There are 350 million web-enabled TV devices projected to be sold by 2015 (source). That’s a whole lot of puddin’.
You may chose to follow the online-video coalition of the willing. Or you may wish to ignore this list, swing your head away from the accident, and wait to be surprised. But it’s going to happen whether you’re watching or not. It is happening. Toss your Blueray DVDs in a garage-sale bin, and buckle up for a ride.
Some of these hand-picked, platinum-covered cyber-humans are twitter-thorities sitting in their basements and offices 24-7, thinking about and building a future where video… Where video, damnit, dances majestically from laptop to smart phone to HDTVs. Where it’s not free, but it roams freely. Where crap and great live together in perfect harmony.
And some of these moving-picture “future builders” remain so dedicated to the cause they’re immune to nearly anything that spews from the archaic “television machines” you caveman use. Like AskANinja co-founder Kent Nichols, who just tweeted: “First time I’ve listened to the news live in a while. Amazing what a bubble that the web and DVR is.”
Oh it’s a bubble, alright, Mr. Nichols. And when it bursts, your brain’s going to explode right out of your f’ing skull.

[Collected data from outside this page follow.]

Estimates from a network trained on simulations for materials that may not exist

Calculations on tin incorporated on the arsenic sublattice in As4 Ba2 Sr3 in P21/c, no. 14 with ML-r²SCAN+rVV10 with HSE06 band edges (remark: further charges may be stable) yield a (+/0) defect level below the bottom of the conduction band of 1.08 eV. With ML-hybrid DFT (HSE06), we obtain for a zinc antisite on the vanadium site in Se7 V2 Zn2 in C2/c, no. 15 (remark: further charges may be stable) a (+/0) defect level below the bottom of the conduction band of 0.97 eV. With ML-DD-RSH-CAM, we obtain for an oxygen monovacancy in Ni1 O3 Sn1 in P-31m, no. 162 (remark: further charges may be stable) a (+/0) defect level below the bottom of the conduction band of 1.40 eV. Calculations on oxygen incorporated on the arsenic sublattice in As1 Be2 Ge2 P3 in C2, no. 5 with ML-hybrid DFT (HSE06) (remark: further charges may be stable) yield a (+/0) defect level below the bottom of the conduction band of 1.19 eV. Calculations on interstitial hydrogen in As1 S2 Sb2 in C2/m, no. 12 with ML-hybrid DFT (HSE06) (remark: further charges may be stable) yield a (+/0) defect level below the bottom of the conduction band of 0.02 eV. Calculations on phosphorus incorporated on the nitrogen sublattice in Bi1 Ca3 N1 in Pm-3m, no. 221 with ML-r²SCAN with HSE06 band edges (remark: further charges may be stable) yield a (+/0) defect level below the bottom of the conduction band of 1.07 eV. With ML-hybrid DFT (HSE06), we obtain for tin incorporated on the bismuth sublattice in Bi1 Li1 S2 in I-42d, no. 122 (remark: further charges may be stable) a (+/0) defect level below the bottom of the conduction band of 0.85 eV. Calculations on F on Se's site in Sc2TeSe2 in Immm with ML-hybrid DFT (HSE06) (remark: further charges may be stable) yield a (+/0) defect level below the bottom of the conduction band of 0.01 eV. Calculations on silicon incorporated on the gallium sublattice in Ga6 O14 Sr5 in P21/c, no. 14 with ML-hybrid DFT (HSE06) (remark: further charges may be stable) yield a (+/0) defect level below the bottom of the conduction band of 0.00 eV. With ML-r²SCAN+rVV10 with HSE06 band edges, we obtain for antimony incorporated on the tellurium sublattice in Al1 Au1 Te2 in Ibam, no. 72 (remark: further charges may be stable) a (+/0) defect level below the bottom of the conduction band of 1.38 eV. Calculations on fluorine incorporated on the oxygen sublattice in Ca1 O2 in C2/c, no. 15 with ML-hybrid DFT (HSE06) (remark: further charges may be stable) yield a (+/0) defect level below the bottom of the conduction band of 4.19 eV. With ML-hybrid DFT (HSE06), we obtain for lead incorporated on the gallium sublattice in Cu2 Ga1 In1 O4 in P-3m1, no. 164 (remark: further charges may be stable) a (+/0) defect level below the bottom of the conduction band of 0.87 eV. With ML-r²SCAN with HSE06 band edges, we obtain for antimony incorporated on the tin sublattice in As1 P3 Sn2 Zn2 in C2, no. 5 (remark: further charges may be stable) a (+/0) defect level below the bottom of the conduction band of 0.20 eV. Calculations on nitrogen incorporated on the arsenic sublattice in As4 Si2 Sr3 in C2/c, no. 15 with ML-hybrid DFT (HSE06) (remark: further charges may be stable) yield a (+/0) defect level below the bottom of the conduction band of 1.53 eV. With ML-hybrid DFT (HSE06), we obtain for oxygen incorporated on the arsenic sublattice in As1 Bi1 Ir2 Ti2 in Pm, no. 6 (remark: further charges may be stable) a (+/0) defect level below the bottom of the conduction band of 0.99 eV. With ML-hybrid DFT (HSE06), we obtain for tantalum incorporated on the zinc sublattice in Ge1 O3 Zn1 in R-3, no. 148 (remark: further charges may be stable) a (+/0) defect level below the bottom of the conduction band of 0.11 eV. With ML-r²SCAN with HSE06 band edges, we obtain for chlorine incorporated on the oxygen sublattice in Ge1 O6 Se2 in P21/c, no. 14 (remark: further charges may be stable) a (+/0) defect level below the bottom of the conduction band of 2.93 eV. With ML-hybrid DFT (HSE06), we obtain for lanthanum incorporated on the barium sublattice in Ba2 Be1 Sb2 in Cmc21, no. 36 (remark: further charges may be stable) a (+/0) defect level below the bottom of the conduction band of 0.02 eV. With ML-DD-RSH-CAM, we obtain for interstitial lithium in Pt1 S1 in P42/mmc, no. 131 (remark: further charges may be stable) a (+/0) defect level below the bottom of the conduction band of 0.00 eV. With ML-DD-RSH-CAM, we obtain for silicon incorporated on the nitrogen sublattice in In1 N1 in Fm-3m, no. 225 (remark: further charges may be stable) a (+/0) defect level below the bottom of the conduction band of 0.04 eV. Calculations on Si on Ga's site in La2CuGaSe5 in Cmc21 with ML-hybrid DFT (HSE06) (remark: further charges may be stable) yield a (+/0) defect level below the bottom of the conduction band of 0.01 eV. Calculations on chromium incorporated on the copper sublattice in Cu2 Ga1 Te3 in Cc, no. 9 with ML-r²SCAN+rVV10 with HSE06 band edges (remark: further charges may be stable) yield a (+/0) defect level below the bottom of the conduction band of 0.66 eV. Calculations on Ga on La's site in BaLa2Ga2O7 in I4/mmm with ML-hybrid DFT (HSE06) (remark: further charges may be stable) yield a (+/0) defect level below the bottom of the conduction band of 3.86 eV. Calculations on a chlorine monovacancy in Cl2 Mg1 in Fm-3m, no. 225 with ML-DD-RSH-CAM (remark: further charges may be stable) yield a (+/0) defect level below the bottom of the conduction band of 2.52 eV.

# Learned estimates of DFT results for known or invented materials (not calculations)

ML-HSE06 predicts that substitutional Ba on the Cd site in AgCd2GaSe4 [I-42m, No. 121] (remark: further charges may be stable) has a transition level above valence band (+1/0) of 0.05 eV.

ML-HSE06 predicts that interstitial O in Ba3WO6 [P-4m2, No. 115] (remark: further charges may be stable) has a transition level above valence band (+1/0) of 1.06 eV.

ML-HSE06 predicts that Au on Si's site in GaSiPSe [R3m] (remark: further charges may be stable) has a transition level above valence band (+1/0) of 0.03 eV.

ML-PBE0 predicts that substitutional vanadium on the Mg site in MgO [Fm-3m, No. 225] (remark: further charges may be stable) has a transition level above valence band (+1/0) of 4.49 eV.

ML-r²SCAN with HSE06 band edges gives substitutional F on the O site in Mg2TiO4 [P4122, No. 91] (remark: further charges may be stable) a transition level above valence band (+1/0) of 4.08 eV.

ML-r²SCAN with HSE06 band edges predicts that interstitial O in LuMoO4I [C2/m, No. 12] (remark: further charges may be stable) has a transition level above valence band (+1/0) of 0.22 eV.

ML-HSE06 predicts that Se on Te's site in Sb2Te2S [R-3m] (remark: further charges may be stable) has a transition level above valence band (+1/0) of 0.01 eV.

ML-r²SCAN with HSE06 band edges gives substitutional C on the N site in MgSiN2 [Pna21, No. 33] (remark: further charges may be stable) a transition level above valence band (+1/0) of 0.87 eV.

ML-r²SCAN with HSE06 band edges predicts that N on Y's site in YInN2 [Fd-3m] (remark: further charges may be stable) has a transition level above valence band (+1/0) of 1.14 eV.

ML-PBE0 gives substitutional Li on the Ga site in Ga2O3 [C2/m, No. 12] (remark: further charges may be stable) a transition level above valence band (+1/0) of 1.33 eV.

ML-r²SCAN with HSE06 band edges predicts that Si on B's site in BaAl2O(BO3)2 [R32] (remark: further charges may be stable) has a transition level above valence band (+1/0) of 3.16 eV.

ML-HSE06 predicts that a N vacancy in CaMoN3 [P1, No. 1] (remark: further charges may be stable) has a transition level above valence band (+1/0) of 1.18 eV.

ML-HSE06 predicts that Co on a lattice site in Ge [Fd-3m, No. 227] (remark: further charges may be stable) has a transition level above valence band (+1/0) of 0.01 eV.

ML-r²SCAN with HSE06 band edges gives substitutional Se on the Hf site in MgHfPd2Sb2 [I-42d, No. 122] (remark: further charges may be stable) a transition level above valence band (+1/0) of 0.20 eV.

ML-r²SCAN+rVV10 with HSE06 band edges predicts that substitutional Cl on the S site in GeS2 [P42/nmc, No. 137] (remark: further charges may be stable) has a transition level above valence band (+1/0) of 1.35 eV.

ML-r²SCAN+rVV10 with HSE06 band edges gives antisite As on the Ga sublattice in GaAl2As3 [Cc, No. 9] (remark: further charges may be stable) a transition level above valence band (+1/0) of 0.99 eV.

ML-HSE06 gives Er on Ba's site in BaMg2Sb2 [P-3m1] (remark: further charges may be stable; 4f levels left out) a transition level above valence band (+1/0) of 1.37 eV.

ML-HSE06 gives a Tl vacancy in Tl2SiF6 [R-3m, No. 166] (remark: further charges may be stable) a transition level above valence band (+1/0) of 0.84 eV.

ML-r²SCAN with HSE06 band edges predicts that an O vacancy in YAsO4 [I41/amd, No. 141] (remark: further charges may be stable) has a transition level above valence band (+1/0) of 1.86 eV.

ML-r²SCAN with HSE06 band edges predicts that an O vacancy in EuP5O14 [P21/c, No. 14] (remark: further charges may be stable) has a transition level above valence band (+1/0) of 1.82 eV.

ML-HSE06 gives substitutional Cl on the O site in Zn2TiO4 [P4322, No. 95] (remark: further charges may be stable) a transition level above valence band (+1/0) of 3.58 eV.

ML-HSE06 predicts that La on Ca's site in Sn2CaO3 [P-3m1] (remark: further charges may be stable) has a transition level above valence band (+1/0) of 1.32 eV.

ML-HSE06 gives antisite Ge on the Ga sublattice in Ga2GeSe [I-42d, No. 122] (remark: further charges may be stable) a transition level above valence band (+1/0) of 1.17 eV.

The best marketing is when these idiots don’t even know there being sold. We want our free YouTube videos, why should we have to sit thorough a 30 second ad for a 45 second video. Why because it’s free bitch. In Illinois the tollway system works like this. You get an iPass and it pays the tolls. You don’t have an iPass you pay double. You don’t like the ads??? good pay double, then I make twice as much on your bitch ass. And what do you get out of it, you can sip your coffee at the truck stop and talk about how your a principles person and you won’t pay Starbucks that 2.50 for a coffee and you sure as hell wont sit through an ad to watch some video of a career marketers nephew fart in a library. After all your just too good for that. People who bitch about ads =BITCH
^ I guess that’d be me.
I think I was born that way. I never liked ads, especially in the middle of a program. I find it rude when people leave the TV on or answer the phone when there’s company – less the call is very important or you’re watching a show together.
Could explain a lot of things…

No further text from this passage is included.